But the real threat to the resourceful family-of-three at the centre of It Comes at Night is perhaps psychological (the red door is left open to that question right up until the credits roll).
After helping his father, Paul (played by Aussie Joel Edgerton), euthanase and bury his grandfather (in an opening sequences that makes it clear this illness is to be avoided at all costs), 17-year-old Travis (Kelvin Harrison Jr) is haunted by terrible nightmares.
His gaslit nocturnal wanderings through the labyrinthine corridors of the family’s rural hideaway add to a creeping sense of unease.
Edgerton is rock solid as the gruff, capable patriarch who is determined to do whatever it takes to protect his embattled son and wife (Carmen Ejogo).
Their precarious domestic existence is threatened when a man, Will (Christopher Abbott), breaks into their house in the middle of the night.

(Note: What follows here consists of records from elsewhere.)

{"compound": "BaZr0.5Nb0.5O3", "space_group": "Pm-3m", "system": "random alloy", "method": "r2SCAN meta-GGA", "avg. NN spacing (Zr–O) [Å]": 2.10, "avg. NN spacing (Nb–O) [Å]": 2.05}
{"compound": "GaxAl1−xSb (x = 0.111)", "space_group": "F-43m", "system": "random solid solution", "method": "r²SCAN+rVV10", "avg. NN spacing (Ga–Sb) [Å]": 2.65, "avg. NN spacing (Al–Sb) [Å]": 2.67}
{"compound": "Ti3Al0.5Si0.5C2", "space_group": "P6_3/mmc", "system": "random solid solution", "method": "r2SCAN meta-GGA", "avg. NN spacing (Ti–Al) [Å]": 2.80, "avg. NN spacing (Ti–Si) [Å]": 2.78, "mean separation between nearest-neighbor aluminum atoms [Å]": 3.03, "avg. NN spacing (Al–Si) [Å]": 3.05, "mean separation between nearest-neighbor silicon atoms [Å]": 3.18}
{"compound": "Si1−xSnx (x = 0.067)", "space_group": "Fd-3m", "system": "random solid solution", "method": "r2SCAN meta-GGA", "mean separation between nearest-neighbor silicon atoms [Å]": 2.37, "avg. NN spacing (Si–Sn) [Å]": 2.54, "mean separation between nearest-neighbor tin atoms [Å]": 2.72}
{"compound": "Nb3Te2S2", "space_group": "P6_3/m", "system": "random solid solution", "method": "r²SCAN+rVV10", "avg. NN spacing (Nb–Te) [Å]": 2.83, "avg. NN spacing (Nb–S) [Å]": 2.59}
{"compound": "HfxV1−xN (x = 0.5)", "space_group": "Fm-3m", "system": "random solid solution", "method": "r2SCAN meta-GGA", "avg. NN spacing (Hf–N) [Å]": 2.21, "avg. NN spacing (V–N) [Å]": 2.20}
{"compound": "HfxMn1−xB2 (x = 0.25)", "space_group": "P6/mmm", "system": "random solid solution", "method": "r2SCAN meta-GGA", "avg. NN spacing (Hf–B) [Å]": 2.42, "avg. NN spacing (Mn–B) [Å]": 2.37}
{"compound": "Ir0.746Au0.254", "space_group": "Fm-3m", "system": "random alloy", "method": "r2SCAN meta-GGA", "mean separation between nearest-neighbor iridium atoms [Å]": 2.74, "avg. NN spacing (Ir–Au) [Å]": 2.81, "mean separation between nearest-neighbor gold atoms [Å]": 2.79}
{"compound": "Nb0.5Mo0.5Pt", "space_group": "Pmma", "system": "random alloy", "method": "r2SCAN meta-GGA", "mean separation between nearest-neighbor niobium atoms [Å]": 2.86, "avg. NN spacing (Nb–Mo) [Å]": 2.79, "avg. NN spacing (Nb–Pt) [Å]": 2.82, "mean separation between nearest-neighbor molybdenum atoms [Å]": 2.76, "avg. NN spacing (Mo–Pt) [Å]": 2.81}
{"compound": "MoIr0.233Rh0.767", "space_group": "Pmma", "system": "random alloy", "method": "r2SCAN meta-GGA", "avg. NN spacing (Mo–Ir) [Å]": 2.73, "avg. NN spacing (Mo–Rh) [Å]": 2.74, "mean separation between nearest-neighbor iridium atoms [Å]": 2.76, "avg. NN spacing (Ir–Rh) [Å]": 2.76, "mean separation between nearest-neighbor rhodium atoms [Å]": 2.75}
{"compound": "ZnSnxGe1−xP2 (x = 0.125)", "space_group": "I-42d", "system": "random solid solution", "method": "r2SCAN meta-GGA", "avg. NN spacing (Sn–P) [Å]": 2.49, "avg. NN spacing (Ge–P) [Å]": 2.34}
{"compound": "Ca2Sr2IrO6", "space_group": "R-3c", "system": "random solid solution", "method": "r2SCAN meta-GGA", "avg. NN spacing (Ca–O) [Å]": 2.52, "avg. NN spacing (Sr–O) [Å]": 2.58}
First-principles data

| Crystal | Symmetry | Case | Theory | Electronic DOS in a window of about ±0.2 eV centered on the Fermi energy [states/eV per atom] |
|---|---|---|---|---|
| LiCd | Fd-3m | (110) surface, 9.2 Å film | BLYP | 0.337 |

| Formula | Space group | Case | Functional | Trap level E<sub>t</sub> − E<sub>v</sub> (0/−) [eV] | Trap depth E<sub>c</sub> − E<sub>t</sub> (0/−) [eV] |
|---|---|---|---|---|---|
| Cu<sub>2</sub>BeSiSe<sub>4</sub> | #121 | substitutional lithium impurity at the beryllium site (Li<sub>Be</sub>) | r²SCAN with HSE06 band edges | 0.08 | 1.62 |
| formula | symmetry | experiment | theory | computed band gap [eV] |
|---|---|---|---|---|
| Li2SnS3 | C2/c | band gap 2.38 eV (monoclinic) | HSE06 | 2.3 |
| NaLa6OsI12 | R-3 | - | HSE06 | 1.2 |
| lanthanum bismuth oxide La4Bi2O | I4/mmm, no. 139 | - | r²SCAN | 0.0 |
| strontium calcium titanium oxide SrCa3Ti4O12 | Pm, no. 6 | - | HSE06 | 3.9 |
| lithium magnesium phosphide LiMgP | P-43m, no. 215 | LiMgP (cubic MgAgAs type (C1b, half-Heusler), F-43m): band gap 2.3 eV (powder, 300 K, UV-Vis diffuse reflectance) | HSE06 | 2.3 |
| Y3P2Se | C2/m | - | r²SCAN | 0.0 |
| scandium indium sulfide Sc2InS4 | C2/m, no. 12 | - | r²SCAN | 1.0 |
| strontium aluminum arsenide Sr3Al2As4 | Pnma, no. 62 | - | HSEsol | 1.9 |
| zirconium aluminum nitride Zr3Al3N | Fd-3m, no. 227 | - | HSE06 | 0.0 |
| potassium aluminum oxide K3AlO3 | C2/m, no. 12 | - | HSE06 | 4.6 |
| magnesium cadmium tin phosphide MgCdSn2P4 | I-4, no. 82 | - | G0W0 with spin-orbit coupling | 1.7 |
| C15 ScNi2 | - | - | r²SCAN | 0.0 |
| Cd4BeTe5 | I-4 | - | r²SCAN | 1.6 |
| iron iridium oxide FeIrO4 | I4_1md, no. 109 | - | HSE06 | 0.6 |
| ZnSnNb2O8 | C2/c | - | DD-RSH-CAM with spin-orbit coupling | 5.7 |
| intermetallic KCaBi | P4/nmm, no. 129 | - | HSE06 | 1.4 |
| sodium copper oxide Na3CuO2 | P4_2/mnm, no. 136 | - | r²SCAN | 1.8 |
| hafnium telluride HfTe4 | P2_1/m, no. 11 | - | HSE06 | 0.7 |
| Ag2ZnSiS4 | I-4 | Ag2ZnSiS4 (Pc): optical gap 3.28 eV (at an unstated temperature, by diffuse reflectance spectroscopy) | HSE06 | 2.9 |
| strontium niobium oxide Sr3Nb4O12 | Im-3, no. 204 | - | HSE06 | 0.0 |
| lithium titanium oxide Li2Ti4O9 | C2/m, no. 12 | - | r2SCANh | 4.5 |
| magnesium vanadium oxide Mg2VO3 | P-3m1, no. 164 | - | r²SCAN | 2.0 |
| strontium copper thorium selenide Sr2Cu2ThSe5 | C2/m, no. 12 | - | HSE06 | 1.3 |
| orthorhombic Sr2Ge | Pnma | - | G0W0 with spin-orbit coupling | 0.9 |
| cubic perovskite RbPaO3 | - | - | HSE06 | 5.0 |
| Ag2CdSiSeS3 | Cm, no. 8 | - | HSE06 with spin-orbit coupling | 1.9 |
| Cu2Al2TeSe3 | C2, no. 5 | - | HSE06 | 2.1 |
| Cu2ZnSnTe2Se2 | P1, no. 1 | - | r²SCAN | 0.2 |
| zirconium tungsten nitride Zr3WN6 | Iba2, no. 45 | - | r²SCAN | 1.8 |
| zirconium oxide Zr5O2 | C2/m, no. 12 | - | r²SCAN | 0.0 |
| indium tin bromide InSnBr3 | R3c, no. 161 | - | DD-r2SCANH with spin-orbit coupling | 3.7 |
| MgAlO(BO3) | Pnma | - | GW (G0W0@r2SCAN) | 8.1 |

r2SCAN predicts that a Mg_Mn center in Nb-V-Mn compound NbVMn2 (P4/mmm) (12.5% Mg) has a lattice constant a of 2.984 Å, a lattice constant c of 6.001 Å, a mean distance from the doped site to its 14 nearest neighbours of 2.797 Å and a change in volume per atom of 3.150 %.
PBEsol predicts that SrCuMnTe3 (P21/m) has a lattice constant a of 8.411 Å, a lattice constant b of 4.129 Å and a lattice constant c of 9.296 Å.
r2SCAN predicts that the (001) surface of YZrGe (yttrium zirconium germanide) (I4/mmm) (7.9 Å film) has a surface energy of 0.9 J/m².
r2SCAN gives a Zn_Ni center in Hf3NiSi3 (hafnium nickel silicide) (C2/m) (1 in 6) a lattice constant a of 9.761 Å, a lattice constant b of 3.799 Å, a lattice constant c of 12.82 Å, a mean distance from the doped site to its 4 nearest neighbours of 2.418 Å and a change in volume per atom of 0.541 %.
revTPSS gives Sn3Ge5 (tin germanide) (P-43m) a density of states within about 0.4 eV of the Fermi level of 0.076 states/eV per atom.
PBEsol predicts that a Rh_Ga center (site 2 of 2) in monoclinic gallium sesquisulfide (1 in 12) has a net spin moment of the cell of 2 μB and a largest spin moment on one atom of 0.794 μB.
HSE06 gives a F_O center (3-fold site) in SrCu2O3 (strontium copper oxide) (Cmmm) (1 in 18) (remark: doubtful: it includes the strain energy of another functional's geometry) a substitution energy of -1.4 eV.
HSE06+D3(BJ) gives a Se_S[0] center (site 2 of 2) in In3Se2S (P3m1) (36-atom cell) a computed widest gap near the Fermi level of 1.276 eV and a computed gap between filled and empty levels of 1.276 eV.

A15 V$_{3}$Sn ((111) in-plane biaxial strain of -1%) was studied in DFT (PBEsol) (remark: doubtful: the average over energy may be far from the value at the Fermi level itself, and can even change the other way), where its DOS within ~0.2 eV of E$_{F}$ equals 1.531 states/eV per atom.
ordered Mo$_{3}$Sn$_{0.5}$Ge$_{0.5}$ (space group P4/mmm, no. 123) was studied in DFT-LDA (remark: doubtful: it includes the strain energy of another functional's geometry), where its formation energy per atom equals 0.17 eV/atom.
La$_{6}$IrO$_{12}$ (space group R$\bar{3}$, no. 148) was studied in DFT (PBEsol), where its formation energy per atom equals -2.98 eV/atom.
ordered In$_{0.25}$Ga$_{0.5}$Al$_{0.25}$Sb (space group C2, no. 5) was studied in DFT (PBEsol), where its cell volume per atom equals 30.1 Å^3/atom.
Experiment gives C6H2Cl2O4 (P21/c) at ambient pressure a volume of 12.31 Å³/atom (100 K, diffraction). C$_{6}$H$_{2}$Cl$_{2}$O$_{4}$ (space group P2$_{1}$/c, no. 14) (P = 1.5 GPa) was studied in PBEsol+D3(BJ), where its cell volume per atom equals 10.6 Å^3/atom.
NaSrSbCl6 (space group P312) (on the lattice of NaCaSbCl6) was studied in DFT (PBEsol), where its elastic stiffness coefficient c$_{13}$ equals 18.06 GPa, its elastic stiffness coefficient c$_{33}$ equals 25.33 GPa, its elastic stiffness coefficient c$_{44}$ equals 8.85 GPa, its Poisson's ratio (Voigt–Reuss–Hill average) equals 0.362, its longitudinal sound speed in the polycrystalline material equals 3.368 km s⁻¹ and its shear sound speed (polycrystalline) equals 1.565 km s⁻¹.
Within SevenNet-0 (machine-learned potential), Ag$_{3}$SO$_{4}$F (space group P$\bar{4}$3m, no. 215) is found to have a Voigt–Reuss–Hill shear modulus of 2.25 GPa, a Young's modulus (Voigt–Reuss–Hill average) of 6.67 GPa, an elastic stiffness coefficient c$_{11}$ of 53.72 GPa, an elastic stiffness coefficient c$_{12}$ of 52.83 GPa, an elastic stiffness coefficient c$_{44}$ of 5.57 GPa and a Poisson's ratio (Voigt–Reuss–Hill average) of 0.479.
Within SevenNet-l3i5 (machine-learned potential), Sc5Co4Si (space group P4/mmm) is found to have an elastic stiffness coefficient c$_{44}$ of 22.13 GPa, a Poisson's ratio (Voigt–Reuss–Hill average) of 0.400, a longitudinal sound speed in the polycrystalline material of 5.285 km s⁻¹, a shear sound speed (polycrystalline) of 2.155 km s⁻¹ and a Debye characteristic temperature from elastic data of 288.9 K.
WMo2IrO8 (space group P2/m) was studied in DFT (PBEsol), where its formation energy per atom equals -1.68 eV/atom.
Within r2SCAN meta-GGA, Ga$_{3}$NAs$_{2}$ (space group Imm2, no. 44) is found to have a DOS within ~0.2 eV of E$_{F}$ of 0.020 states/eV per atom.
Within BEEF-vdW, Y4PbPTe2 (space group Imma) is found to have a formation energy per atom of -1.12 eV/atom.
AgPd$_{4}$Sn (space group F$\bar{4}$3m, no. 216) (cell parameters taken from AgCu$_{4}$Sn) was studied in SevenNet-l3i5 (machine-learned potential), where its Voigt–Reuss–Hill shear modulus equals 49.94 GPa, its Young's modulus (Voigt–Reuss–Hill average) equals 143.7 GPa, its elastic stiffness coefficient c$_{11}$ equals 418.6 GPa, its elastic stiffness coefficient c$_{12}$ equals 372.7 GPa, its elastic stiffness coefficient c$_{44}$ equals 83.49 GPa and its Poisson's ratio (Voigt–Reuss–Hill average) equals 0.438.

LiTlNpBr$_5$ [C2/c]
functional: r²SCAN+rVV10
electron DOS effective mass: 18 m₀
N$_c$ at room temperature: 2e+21 cm⁻³
gap to the next-higher conduction band in the same spin channel: 0.00 eV
separation between E$_c$↑ and E$_c$↓: 0.68 eV
effective hole mass: 8.0 m₀
DOS effective mass m*$_{DOS}$ (holes): 4.7 m₀

RbKMg2Sb2 [P4mm]
functional: r²SCAN+rVV10
V/N: 32.5 Å³ per atom

Au$_2$Zn$_3$ [Cmcm]
functional: DFT-r2SCAN
shortest Au–Zn distance: 2.69 angstrom

FrRbVSe3 [C2/m]
functional: r²SCAN+rVV10
highest spin moment in any atom-centred sphere: 0.55 μB

MnBAsO [Pmc2$_1$]
functional: DFT-HSE06
theoretical band gap: 0.00 eV

MgCr$_4$Se$_8$ [F$\bar{4}$3m]
functional: DFT-r2SCAN
Drude plasma energy ħΩ_p: 0.68 eV
v$_F$,rms: 1.75 ×10⁵ m/s
product of electrical resistivity ρ and carrier mean free path λ: 262 ×10⁻¹⁶ Ω m²
transport spin polarization P$_t$: 86 %

NaYPd6O8 [Pm-3]
functional: DFT-r2SCAN
V/N: 11.9 Å³ per atom

CaScGe2 [Amm2]
functional: DFT-r2SCAN
real part of the dielectric function at 633 nm: 9.5
imaginary dielectric function ε$_2$(633 nm): 11

Rh$_5$PtAl$_6$ [Cmmm]
functional: DFT-r2SCAN
shortest Rh–Al distance: 2.56 angstrom
shortest Pt–Al distance: 2.62 angstrom

Y$_5$SnS$_4$ [I4/m]
functional: DFT-r2SCAN
V/N: 23.0 Å³ per atom

Ca$_3$YIn$_2$ [Pmc2$_1$]
functional: DFT-r2SCAN
shear elastic modulus: 22.3 GPa
modulus of elasticity: 55.5 GPa
Poisson ratio: 0.25
crystallographic density D$_x$: 3.93 g/cm3
bulk modulus (K): 36.0 GPa
elastic anisotropy index Aᵁ: 0.35

La8SnSb5 [I-4]
functional: r²SCAN+rVV10
mean Bader charge on lanthanum atoms: 1.32 e
mean Bader charge on tin atoms: -1.82 e
mean Bader charge on antimony atoms: -1.75 e

Ni$_5$GaBi [P4/mmm]
functional: DFT-r2SCAN
formation energy: -0.05 eV atom⁻¹

SrLa2Zn3 [P4/mmm]
functional: DFT-r2SCAN
average QTAIM atomic volume of Sr: 21.9 Å^3
average QTAIM atomic volume of La: 25.9 Å^3
average QTAIM atomic volume of Zn: 30.2 Å^3

BaRhPtSn$_2$ [P4/nmm]
functional: DFT-r2SCAN
bulk modulus (K): 86.8 GPa

CaCrB$_3$O$_7$ [Cmme]
functional: r²SCAN+U shifted to the HSE06 gap
photon energy at which the direct absorption coefficient reaches 1 μm⁻¹: 5.02 eV
theoretical excess of the optical onset over the energy gap: 0.45 eV
photon energy at which the direct absorption coefficient reaches 10 μm⁻¹: 6.36 eV
α at 589 nm (direct transitions only): 0.00 per μm
maximum theoretical PV efficiency for a 0.5-micrometer-thick absorber (direct absorption only): 0.0 %

CoMnCr$_2$O$_6$ [R3]
functional: r²SCAN+U
shortest Mn–O distance: 1.91 angstrom
shortest Cr–O distance: 1.96 angstrom
shortest Co–O distance: 1.99 angstrom

HfTi$_2$N [Cmmm]
functional: DFT-r2SCAN
DOS(E$_F$) (with SOC): 0.39 per eV per atom
atomisation energy per atom including spin-orbit effects: 6.14 eV atom⁻¹

Sn$_4$Bi [P2$_1$/c]
functional: DFT-HSE06
theoretical band gap with SOC: 0.00 eV

ScAg$_4$Sn [P6/mmm]
functional: DFT-r2SCAN
number of electrons in occupied 5p states per Sn atom: 3.3
centre of gravity of the occupied Sn 5p states with respect to the Fermi energy: -2.76 eV

Ti$_5$Rh$_4$Ga [P4/mmm]
functional: DFT-r2SCAN
N_3d(E$_F$) of Ti in states/(eV·Ti atom): 1.33
N_4d(E$_F$) of Rh in states/(eV·Rh atom): 0.67
N_4s(E$_F$) of Ga in states/(eV·Ga atom): 0.039
N_4p(E$_F$) of Ga in states/(eV·Ga atom): 0.12

C$_{26}$H$_{24}$CoN$_{10}$O$_4$S$_4$ [P$\bar{1}$]
functional: r²SCAN+rVV10
formation energy: -0.11 eV atom⁻¹

HfSb [P6$_3$/mmc]
functional: DFT-r2SCAN
zz component of the Hf electric-field-gradient tensor in its principal axis system: -27.2 ×10²¹ V/m²
asymmetry parameter η of the Hf EFG tensor: 0.00
Hf quadrupolar coupling constant C$_Q$ (absolute value): 2217 MHz
highest zero-field quadrupole resonance frequency of the Hf nuclei: 475 MHz
zz component of the Sb electric-field-gradient tensor in its principal axis system: 1.95 ×10²¹ V/m²
asymmetry parameter η of the Sb EFG tensor: 0.00

SrPtBr$_6$ [C2/c]
functional: r²SCAN+rVV10
formation energy: -1.13 eV atom⁻¹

After leaving him tied to a tree, gagged and blindfolded, for three days to ensure he isn’t sick, Paul begins to let down his guard, eventually accompanying Will back to the cabin where Will’s desperate wife (Riley Keough) and young son Andrew (Griffin Robert Faulkner) are waiting.
The two families join forces to build small, fragile community that tentatively blossoms under the warmth of ordinary human companionship. But in this isolated, claustrophobic, besieged environment, mistrust and paranoia are never far away.
And as the threat escalates, tensions spill over. When their own lives are at stake, decent people are capable of unforgivable acts.
It Comes At Night marks writer-director Trey Edward Shults as a talent to watch.